Give the data again in full, with every character unchanged.

▶ **Information shown**
==================================================

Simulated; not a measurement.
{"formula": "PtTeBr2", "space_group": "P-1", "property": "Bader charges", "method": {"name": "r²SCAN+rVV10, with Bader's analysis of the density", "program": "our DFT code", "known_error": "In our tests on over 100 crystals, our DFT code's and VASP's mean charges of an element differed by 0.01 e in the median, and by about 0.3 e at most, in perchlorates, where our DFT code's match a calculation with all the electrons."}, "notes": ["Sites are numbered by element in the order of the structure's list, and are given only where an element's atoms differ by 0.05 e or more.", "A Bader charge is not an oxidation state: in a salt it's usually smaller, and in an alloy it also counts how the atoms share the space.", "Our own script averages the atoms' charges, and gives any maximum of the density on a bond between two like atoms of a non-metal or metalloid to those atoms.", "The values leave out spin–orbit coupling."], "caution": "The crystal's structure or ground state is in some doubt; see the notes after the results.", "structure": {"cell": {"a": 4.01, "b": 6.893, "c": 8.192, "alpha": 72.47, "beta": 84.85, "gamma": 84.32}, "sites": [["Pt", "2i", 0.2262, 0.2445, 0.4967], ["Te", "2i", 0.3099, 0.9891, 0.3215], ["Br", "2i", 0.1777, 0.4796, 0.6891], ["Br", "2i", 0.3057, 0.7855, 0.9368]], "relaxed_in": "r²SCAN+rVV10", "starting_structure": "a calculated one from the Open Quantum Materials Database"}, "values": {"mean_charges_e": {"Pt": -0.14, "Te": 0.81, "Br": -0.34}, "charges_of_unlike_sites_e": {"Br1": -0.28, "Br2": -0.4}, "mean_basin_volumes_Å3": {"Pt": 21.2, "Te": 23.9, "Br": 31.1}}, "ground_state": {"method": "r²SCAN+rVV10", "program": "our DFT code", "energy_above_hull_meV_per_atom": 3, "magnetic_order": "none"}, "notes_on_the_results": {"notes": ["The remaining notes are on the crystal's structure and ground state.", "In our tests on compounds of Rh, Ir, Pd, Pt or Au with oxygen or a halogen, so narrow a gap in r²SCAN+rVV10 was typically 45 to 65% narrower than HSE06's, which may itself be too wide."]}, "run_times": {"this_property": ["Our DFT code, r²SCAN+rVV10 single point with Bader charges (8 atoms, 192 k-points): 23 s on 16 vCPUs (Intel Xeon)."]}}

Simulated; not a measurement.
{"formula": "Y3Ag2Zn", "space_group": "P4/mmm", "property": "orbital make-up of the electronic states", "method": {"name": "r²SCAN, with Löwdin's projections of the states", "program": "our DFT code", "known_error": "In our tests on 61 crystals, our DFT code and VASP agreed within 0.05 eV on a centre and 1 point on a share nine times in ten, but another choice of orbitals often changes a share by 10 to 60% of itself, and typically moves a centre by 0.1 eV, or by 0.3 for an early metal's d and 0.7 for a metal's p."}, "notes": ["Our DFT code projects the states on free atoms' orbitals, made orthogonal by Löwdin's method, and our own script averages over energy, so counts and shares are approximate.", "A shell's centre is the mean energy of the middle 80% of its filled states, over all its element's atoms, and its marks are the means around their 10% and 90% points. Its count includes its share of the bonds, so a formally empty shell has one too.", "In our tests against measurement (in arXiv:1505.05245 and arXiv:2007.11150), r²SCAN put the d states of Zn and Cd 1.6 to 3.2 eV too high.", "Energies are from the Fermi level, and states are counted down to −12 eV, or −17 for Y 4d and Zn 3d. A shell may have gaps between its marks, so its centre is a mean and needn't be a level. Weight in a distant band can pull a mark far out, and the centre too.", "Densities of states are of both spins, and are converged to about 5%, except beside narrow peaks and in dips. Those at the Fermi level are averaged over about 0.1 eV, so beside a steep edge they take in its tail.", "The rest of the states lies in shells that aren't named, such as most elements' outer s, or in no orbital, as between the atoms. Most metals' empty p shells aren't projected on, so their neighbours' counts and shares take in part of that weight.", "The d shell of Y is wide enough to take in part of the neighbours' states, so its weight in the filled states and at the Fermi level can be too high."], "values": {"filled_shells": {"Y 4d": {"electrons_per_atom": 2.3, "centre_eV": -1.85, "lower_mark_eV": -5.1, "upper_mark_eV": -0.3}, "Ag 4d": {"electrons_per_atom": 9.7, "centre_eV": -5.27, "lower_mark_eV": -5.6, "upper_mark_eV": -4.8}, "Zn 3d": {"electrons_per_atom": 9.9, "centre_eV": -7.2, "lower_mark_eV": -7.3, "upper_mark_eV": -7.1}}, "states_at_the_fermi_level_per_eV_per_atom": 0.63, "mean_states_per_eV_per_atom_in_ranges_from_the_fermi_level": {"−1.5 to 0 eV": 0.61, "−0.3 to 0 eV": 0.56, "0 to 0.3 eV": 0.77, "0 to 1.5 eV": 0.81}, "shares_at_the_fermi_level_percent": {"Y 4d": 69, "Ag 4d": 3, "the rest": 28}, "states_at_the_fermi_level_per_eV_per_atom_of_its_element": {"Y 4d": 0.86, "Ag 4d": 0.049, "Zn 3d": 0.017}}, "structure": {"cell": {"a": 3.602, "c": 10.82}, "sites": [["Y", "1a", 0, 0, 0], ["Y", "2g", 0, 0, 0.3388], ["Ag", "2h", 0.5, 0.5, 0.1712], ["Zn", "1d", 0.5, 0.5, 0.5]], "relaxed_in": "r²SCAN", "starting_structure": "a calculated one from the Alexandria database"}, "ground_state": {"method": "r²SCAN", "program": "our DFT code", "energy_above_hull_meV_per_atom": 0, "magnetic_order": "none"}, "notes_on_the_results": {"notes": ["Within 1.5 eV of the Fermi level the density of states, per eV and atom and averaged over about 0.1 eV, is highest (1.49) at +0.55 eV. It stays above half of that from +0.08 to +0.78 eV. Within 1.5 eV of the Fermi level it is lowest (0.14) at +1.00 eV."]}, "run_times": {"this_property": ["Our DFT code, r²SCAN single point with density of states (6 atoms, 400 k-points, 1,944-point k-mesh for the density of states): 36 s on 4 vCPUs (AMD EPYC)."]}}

==================================================

▶ **Reply to the task**
Simulated; not a measurement.
{"formula": "PtTeBr2", "space_group": "P-1", "property": "Bader charges", "method": {"name": "r²SCAN+rVV10, with Bader's analysis of the density", "program": "our DFT code", "known_error": "In our tests on over 100 crystals, our DFT code's and VASP's mean charges of an element differed by 0.01 e in the median, and by about 0.3 e at most, in perchlorates, where our DFT code's match a calculation with all the electrons."}, "notes": ["Sites are numbered by element in the order of the structure's list, and are given only where an element's atoms differ by 0.05 e or more.", "A Bader charge is not an oxidation state: in a salt it's usually smaller, and in an alloy it also counts how the atoms share the space.", "Our own script averages the atoms' charges, and gives any maximum of the density on a bond between two like atoms of a non-metal or metalloid to those atoms.", "The values leave out spin–orbit coupling."], "caution": "The crystal's structure or ground state is in some doubt; see the notes after the results.", "structure": {"cell": {"a": 4.01, "b": 6.893, "c": 8.192, "alpha": 72.47, "beta": 84.85, "gamma": 84.32}, "sites": [["Pt", "2i", 0.2262, 0.2445, 0.4967], ["Te", "2i", 0.3099, 0.9891, 0.3215], ["Br", "2i", 0.1777, 0.4796, 0.6891], ["Br", "2i", 0.3057, 0.7855, 0.9368]], "relaxed_in": "r²SCAN+rVV10", "starting_structure": "a calculated one from the Open Quantum Materials Database"}, "values": {"mean_charges_e": {"Pt": -0.14, "Te": 0.81, "Br": -0.34}, "charges_of_unlike_sites_e": {"Br1": -0.28, "Br2": -0.4}, "mean_basin_volumes_Å3": {"Pt": 21.2, "Te": 23.9, "Br": 31.1}}, "ground_state": {"method": "r²SCAN+rVV10", "program": "our DFT code", "energy_above_hull_meV_per_atom": 3, "magnetic_order": "none"}, "notes_on_the_results": {"notes": ["The remaining notes are on the crystal's structure and ground state.", "In our tests on compounds of Rh, Ir, Pd, Pt or Au with oxygen or a halogen, so narrow a gap in r²SCAN+rVV10 was typically 45 to 65% narrower than HSE06's, which may itself be too wide."]}, "run_times": {"this_property": ["Our DFT code, r²SCAN+rVV10 single point with Bader charges (8 atoms, 192 k-points): 23 s on 16 vCPUs (Intel Xeon)."]}}

Simulated; not a measurement.
{"formula": "Y3Ag2Zn", "space_group": "P4/mmm", "property": "orbital make-up of the electronic states", "method": {"name": "r²SCAN, with Löwdin's projections of the states", "program": "our DFT code", "known_error": "In our tests on 61 crystals, our DFT code and VASP agreed within 0.05 eV on a centre and 1 point on a share nine times in ten, but another choice of orbitals often changes a share by 10 to 60% of itself, and typically moves a centre by 0.1 eV, or by 0.3 for an early metal's d and 0.7 for a metal's p."}, "notes": ["Our DFT code projects the states on free atoms' orbitals, made orthogonal by Löwdin's method, and our own script averages over energy, so counts and shares are approximate.", "A shell's centre is the mean energy of the middle 80% of its filled states, over all its element's atoms, and its marks are the means around their 10% and 90% points. Its count includes its share of the bonds, so a formally empty shell has one too.", "In our tests against measurement (in arXiv:1505.05245 and arXiv:2007.11150), r²SCAN put the d states of Zn and Cd 1.6 to 3.2 eV too high.", "Energies are from the Fermi level, and states are counted down to −12 eV, or −17 for Y 4d and Zn 3d. A shell may have gaps between its marks, so its centre is a mean and needn't be a level. Weight in a distant band can pull a mark far out, and the centre too.", "Densities of states are of both spins, and are converged to about 5%, except beside narrow peaks and in dips. Those at the Fermi level are averaged over about 0.1 eV, so beside a steep edge they take in its tail.", "The rest of the states lies in shells that aren't named, such as most elements' outer s, or in no orbital, as between the atoms. Most metals' empty p shells aren't projected on, so their neighbours' counts and shares take in part of that weight.", "The d shell of Y is wide enough to take in part of the neighbours' states, so its weight in the filled states and at the Fermi level can be too high."], "values": {"filled_shells": {"Y 4d": {"electrons_per_atom": 2.3, "centre_eV": -1.85, "lower_mark_eV": -5.1, "upper_mark_eV": -0.3}, "Ag 4d": {"electrons_per_atom": 9.7, "centre_eV": -5.27, "lower_mark_eV": -5.6, "upper_mark_eV": -4.8}, "Zn 3d": {"electrons_per_atom": 9.9, "centre_eV": -7.2, "lower_mark_eV": -7.3, "upper_mark_eV": -7.1}}, "states_at_the_fermi_level_per_eV_per_atom": 0.63, "mean_states_per_eV_per_atom_in_ranges_from_the_fermi_level": {"−1.5 to 0 eV": 0.61, "−0.3 to 0 eV": 0.56, "0 to 0.3 eV": 0.77, "0 to 1.5 eV": 0.81}, "shares_at_the_fermi_level_percent": {"Y 4d": 69, "Ag 4d": 3, "the rest": 28}, "states_at_the_fermi_level_per_eV_per_atom_of_its_element": {"Y 4d": 0.86, "Ag 4d": 0.049, "Zn 3d": 0.017}}, "structure": {"cell": {"a": 3.602, "c": 10.82}, "sites": [["Y", "1a", 0, 0, 0], ["Y", "2g", 0, 0, 0.3388], ["Ag", "2h", 0.5, 0.5, 0.1712], ["Zn", "1d", 0.5, 0.5, 0.5]], "relaxed_in": "r²SCAN", "starting_structure": "a calculated one from the Alexandria database"}, "ground_state": {"method": "r²SCAN", "program": "our DFT code", "energy_above_hull_meV_per_atom": 0, "magnetic_order": "none"}, "notes_on_the_results": {"notes": ["Within 1.5 eV of the Fermi level the density of states, per eV and atom and averaged over about 0.1 eV, is highest (1.49) at +0.55 eV. It stays above half of that from +0.08 to +0.78 eV. Within 1.5 eV of the Fermi level it is lowest (0.14) at +1.00 eV."]}, "run_times": {"this_property": ["Our DFT code, r²SCAN single point with density of states (6 atoms, 400 k-points, 1,944-point k-mesh for the density of states): 36 s on 4 vCPUs (AMD EPYC)."]}}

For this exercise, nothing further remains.